Capacity is the eternal pursuit for communication systems due to the overwhelming demand of bandwidth hungry applications. As the backbone infrastructure of modern communication networks, the optical fiber transmission system undergoes a significant capacity growth over decades by exploiting available physical dimensions (time, frequency, quadrature, polarization and space) of the optical carrier for multiplexing. For each dimension, stringent orthogonality must be guaranteed for perfect separation of independent multiplexed signals. To catch up with the ever-increasing capacity requirement, it is therefore interesting and important to develop new multiplexing methodologies relaxing the orthogonal constraint thus achieving better spectral efficiency and more flexibility of frequency reuse. Inspired by the idea of non-orthogonal multiple access (NOMA) scheme, here we propose a digital domain power division multiplexed (PDM) transmission technology which is fully compatible with current dual polarization (DP) coherent optical communication system. The coherent optical orthogonal frequency division multiplexing (CO-OFDM) modulation has been employed owing to its great superiority on high spectral efficiency, flexible coding, ease of channel estimation and robustness against fiber dispersion. And a PDM-DP-CO-OFDM system has been theoretically and experimentally demonstrated with 100 Gb/s wavelength division multiplexing (WDM) transmission over 1440 km standard single mode fibers (SSMFs).

Introduction

To meet the increasing demand of high capacity optical fiber transmission network, five available physical dimensions including time, frequency, quadrature, polarization and space have been utilized for modulation and multiplexing in optical communications¹. In these schemes, stringent orthogonality must be satisfied to avoid inference or crosstalk from other channels so that signals can be separated individually without degrading each other’s detection performance. However, one of the major problems in these orthogonal multiplexing systems such as orthogonal frequency division multiplexing (OFDM) or Nyquist WDM is that they do not allow frequency reuse of two independent signals within the same physical dimension.

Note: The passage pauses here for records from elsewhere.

DFT-LDA run on Sb1 Te2 (P-3m1), point defect Si_Sb, 1-in-9 replacement finished: density of states within about 0.4 eV of the Fermi level = 0.594 states/eV per atom
DFT (PBE) run on ZnMn2Se4 (zinc manganese selenide) (I4_1/amd), neutral point defect Va_Zn, 28-site supercell finished: mean outward shift of the defect site's first shell of neighbours = -0.002 Å, largest shift of a host atom = 0.086 Å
Simulation summary

Mg2OS in Pmmn, (001) biaxial strain, ε = +0.8% / r²SCAN / a-axis length 3.547 angstrom / cell length b 4.018 angstrom / c-axis length 7.817 angstrom / density ρ 2.882 g/cm^3 / mean nearest-neighbour distance 2.148 angstrom / shortest S nearest-neighbour distance 2.528 angstrom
LAK predicts that tetragonal LaRu2Si2 [I4/mmm] has a DOS within ~0.2 eV of EF of 0.412 states/eV per atom.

Recently, power domain non-orthogonal multiple access (NOMA) is proposed as a potential candidate for the upcoming 5 G wireless communication standard due to its superior spectral efficiency². In power domain NOMA, multiple users are multiplexed with different power levels using superposition coding at the transmitter side and successive interference cancellation (SIC) based multi-user detection algorithms at the receivers. The non-orthogonal feature significantly improves the capacity and throughput in both wireless and visible light communication systems by allocating the entire bandwidth to different users simultaneously^3,4. Inspired by the idea of power domain NOMA, we have recently proved the feasibility of using a new multiplexing dimension to enhance the capacity of direct detection optical OFDM (DDO-OFDM) system by multiplexing the spectrally overlaid signals with different power levels in digital domain^5,6.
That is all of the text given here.